The concept of a multiverse joins all of these books together into a more or less coherent whole. Instead of being scattered books where Moorcock repeats himself with variations, they are retrospectively about different multiversal versions of the Eternal Champion. The Eternal Champion cycle begins (if that is a meaningful term in a multiverse) in the Moorcock book The Eternal Champion, which itself is a fix-up. Notably, the short references to other Moorcock works which make it multiversal only were added at the fix-up stage. Rather than write about the content of the Moorcock multiverse, I’ll mention that as a publishing device it often took fans who read his Elric books and convinced them that the rest of his sprawling, prolific oeuvre was connected to them and that they should read the whole thing.

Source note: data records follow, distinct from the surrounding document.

First-principles data

We ran DFT-LDA on ordered Sn0.5Ge0.5 (11-20) (R-3m) (8.6 Å thick hydrogen-passivated film) and found that its electron affinity χ is 4.18 eV.
We ran RPBE+D3(BJ) on the (001) surface of CsAgCl2 (Cmcm) (5.8 Å film) and found that its electron affinity χ is 2.37 eV.
We ran optB88-vdW on zinc metastannate (001) (C2/m) (d_slab = 6.0 Å) and found that its electron affinity χ is 5.84 eV.
We ran r²SCAN on the (010) surface of SiGe2N4 (P21/m) (4.5 Å film) and found that its electron affinity χ is 5.37 eV.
Simulation summary

crystal  space group  system  measured  functional  result
MgZn3O4  Amm2  -  Mg0.25Zn0.75O (alloy, wurtzite, P63mc): band gap = 3.8 eV (film, 300 K, optical absorption)  LDA  calculated E_gap 1.16 eV
HfZrSSe3  P3m1  +1.5% biaxial strain in the (0001) plane  -  PBE+D3(BJ)  lattice strain perpendicular to the (0001) planes -0.620 %
Ga2PAs  P3m1  +0.8% biaxial strain in the (0001) plane  -  MACE-MPA-0+D3(BJ) (machine-learned potential)  lowest optical phonon frequency at Γ (imaginary shown as negative) 79.20 cm⁻¹
Sr2HfSnO6  P4/mmm  -  -  PBEsol  calculated lowest direct band-gap energy E_dir 3.042 eV
zinc-blende AlP  F-43m  -  -  PBEsol  energy difference ΔE with respect to the wurtzite phase -3.09 meV atom⁻¹
fluorite-type LaH2  -  -  Debye temperature = 348 K (calorimetric, low-temperature heat capacity)  PBEsol  elastic modulus C44 47.84 GPa; Hill-averaged Poisson ratio 0.290; polycrystalline longitudinal sound velocity 4.544 km s⁻¹; polycrystalline transverse sound velocity 2.470 km s⁻¹; Θ_D (elastic) 335.9 K
alpha-PbO  P4/nmm  -1.5% biaxial strain in the (001) plane  unstrained PbO (P4/nmm): volume = 19.83 Å³/atom (295 K, diffraction)  PET-OMat-S+D3(BJ) (machine-learned potential)  average volume per atom 19.8 Å³ per atom
Ba2YNbO6  Fm-3m  -0.75% uniaxial strain along [111]  unstrained Ba2YNbO6 (Fm-3m): volume = 14.99 Å³/atom (diffraction)  PET-OMat-S+D3(BJ) (machine-learned potential)  average volume per atom 15.3 Å³ per atom
HfTiZr2O8  P-42m  +1.5% uniaxial strain along [001]  -  PBE  strain energy 1.906 meV atom⁻¹; σ_uniaxial (tensile > 0) 3.631 GPa
fluorite TiO2  -  -  TiO2 (phase not stated): band gap = 3.0 eV (298 K)  HSE06  calculated E_gap 2.50 eV
TiSnS4  -  sheet, +1.2% biaxial strain in its plane  -  r²SCAN  calculated E_gap 0.41 eV
Sc2AlBN4  P3m1  at 8 GPa  -  r²SCAN  calculated E_gap 2.64 eV
Zn4HfSiO8  I-4  -  -  MACE-MPA-0 (machine-learned potential)  compression modulus 103 GPa
TiPS4  -  sheet  -  LDA  calculated E_gap 0.00 eV
Gd2TiAlO6  Fm-3m  -  -  SevenNet-l3i5 (machine-learned potential)  average volume per atom 11.1 Å³ per atom
CoFe  Imma  -  CoFe (ordered CsCl type, Pm-3m): saturation moment per atom = 2.5 μB (298 K, atomically ordered, approximate value)  PBE  net magnetic moment μ 1.87 μ_B/atom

non-crystalline SiO2 with 4.1 surface OH groups per square nanometer, reaction Ru(C6H6)(chd) → Ru(C6H6)* + chd (Ru(C6H6)(chd) = (benzene)(1,3-cyclohexadiene)ruthenium) at a full inhibitor layer of bis(dimethylamino)dimethylsilane (bound by SiMe2(NMe2)2 + H* → SiC4H12N* + C2H7N; 2.1 per nm²), less one molecule per cell,, 1.45 nm² cell by HSE06-D3(BJ)//r2SCAN+rVV10 (remark: not checked against measurements; from a constrained structure, not a true saddle; one patch of a glass that a learned potential made; the constraint may raise the top; the reference layer relaxed to a lower form; the slab has a lower form; the true top may be higher) => transition-state energy (relative to the separated reactants) 2.86 eV, activation barrier (from the adsorbed state) 3.77 eV, shift of the transition-state energy by the inhibitor (inhibited less uninhibited surface, each at its best site) 2.15 eV
amorphous Si3N4, surface groups: 4.3 NH2/nm² + 4.3 NH/nm², reaction [CH3O3S]* + Mo(CO)6 → [CH3O3S]Mo(CO)5* + CO at a full inhibitor layer of methanesulfonic acid (bound by MeSO3H + NH2* → CH3SO3* + NH3; 3.4 per nm²), 1.16 nm² cell by ωB97M-V//r2SCAN+rVV10 (remark: not checked against measurements; its edge-sharing tetrahedra may be unusually reactive; one patch of a glass that a learned potential made; the slab has a lower form) => transition-state energy (relative to the separated reactants) 0.57 eV, activation barrier (from the adsorbed state) 1.30 eV, reaction energy (from the separated reactants to the adsorbed products) 0.31 eV, reaction energy (from the separated reactants to the separated products) 0.32 eV
clean (110) facet of W, reaction HfCl4 → HfCl3* + Cl* at a full inhibitor layer of isopropanol (bound by iPrOH → C3H7O* + ½ H2; 4.0 per nm²), 1.48 nm² cell by r2SCAN+rVV10 (remark: not checked against measurements; the inhibitors move aside, over an unknown barrier; the top may be a constrained point on the way into the layer) => transition-state energy (relative to the separated reactants) 0.33 eV, shift of the transition-state energy by the inhibitor (inhibited less uninhibited surface, each at its best site) 3.35 eV
clean (100) surface of TiN, reaction MoCl5 → MoCl4* + Cl* at a full inhibitor layer of butylphosphonic acid (bound by BuPO3H2 → PC4H10O3* + ½ H2; 5.6 per nm²), 1.78 nm² cell by optB88-vdW//r2SCAN+rVV10 (remark: not checked against measurements; a surface atom is drawn up, over an unknown barrier; from a constrained structure, not a true saddle) => transition-state energy (relative to the separated reactants) 4.86 eV, shift of the transition-state energy by the inhibitor (inhibited less uninhibited surface, each at its best site) 9.93 eV
bare Ru(0001), reaction RuO4 → RuO3* + O*, 1.01 nm² cell by rev-vdW-DF2//r2SCAN+rVV10 (remark: r2SCAN+rVV10 missed its lab check on barriers; a higher saddle may lie on the way; other bonds change too; the path was followed in a higher electronic state) => transition-state energy (relative to the separated reactants) -4.54 eV, largest barrier from a minimum on the path itself 0.00 eV
non-crystalline Al2O3 with 7.2 surface OH groups per square nanometer, reaction O-H* + MoO2Cl2 → O-MoO2Cl* + HCl at a full inhibitor layer of benzotriazole (bound by benzotriazole + OH* → C6H4N3* + H2O; 3.6 per nm²), less one molecule per cell,, 1.11 nm² cell by optB88-vdW//r2SCAN+rVV10 (remark: not checked against measurements; one patch of a glass that a learned potential made; the slab has a lower form) => transition-state energy (relative to the separated reactants) -0.42 eV, activation barrier (from the adsorbed state) 0.95 eV, reaction energy (from the separated reactants to the adsorbed products) -0.63 eV, reaction energy (from the separated reactants to the separated products) -0.34 eV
Calculated properties

4H-SiC (P63mc), N on C's site next to a vacancy of Si, 4H polytype, charge -2, spin 1/2, on the hexagonal site of C and the quasi-cubic site of Si, about C1 symmetry, nucleus: C with 4 Si at 1.87 to 1.90 Å, 2.91 Å from the atom with the most spin / PBEsol on HSE06 geometries / ¹³C Fermi contact term a: 12.8 MHz / anisotropic ¹³C HFC A$_{aniso}$ (A∥ = A$_{iso}$ + 2A_aniso): 4.05 MHz / atomic spin population (Voronoi partitioning): 0.038 electrons
cubic diamond (C), substitutional Cu, charge +1, spin 1, about C3v symmetry, nucleus: C with 3 C at 1.49 to 1.52 Å and 1 Cu at 1.79 Å, 1.79 Å from the atom with the most spin, mean of 3 alike / PBEsol on HSE06 geometries / ¹³C Fermi contact term a: 15.4 MHz / anisotropic ¹³C HFC A$_{aniso}$ (A∥ = A$_{iso}$ + 2A_aniso): 18.5 MHz / atomic spin population (Voronoi partitioning): 0.298 electrons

Therefore, the precursor of Moorcock’s multiverse was in an important sense not the various little-known books that used similar ideas, but James Branch Cabell’s Storisende edition, which has many similar qualities
James Branch Cabell was a prolific and very good fantasy writer (although he did not call himself one: he was influenced by earlier genres), who decided to join up his books into one edition, and in the process put in little rewrites to connect them as the Lives of Manuel. Manuel is, basically, The Eternal Champion. His lives are spread out into pseudo-historical eras rather than a multiverse because Cabell saw himself as writing in the style of Walter Scott rather than as with Moorcock in the style of pulp SF or sword-and-sorcery. But the publishing effect was similar. Cabell gathered up everything he’d ever written, including his poetry, into an 18 book limited edition which he convinced a publisher to put out. He supposedly spent a year personally signing every book. More to the point, he not only modified the works slightly, he wrote new introductions for each of them that framed them as part of this overarching work, which did not exist until after most of them were written. The multiverse, then, is a way of restating one’s artistic tics — ideas that someone keeps coming back to, reused stylistic bits — as not repetitions, but as the bones of a work. As such, it’s perfect for contemporary media franchises. Marvel vaguely understands, as an amoeba does, that all of its products seem rather the same, so in makes a TV series Loki in which all of these repetitions are really part of its universe and therefore intended
This is very interesting to me, although I wonder if James Branch Cabell isn’t rather better known on the other side of the Atlantic than over here. But I don’t doubt I should read more of him. Then my old friend Abraham Kawa makes this suggestion: ‘one influential addition to pre-Moorcock multiverses is Gardner Fox’s The Flash Of Two Worlds from 1961, which not only posits parallel timeline earths with variants of people, but posits the notion that one reality’s people experience the others as dreams.’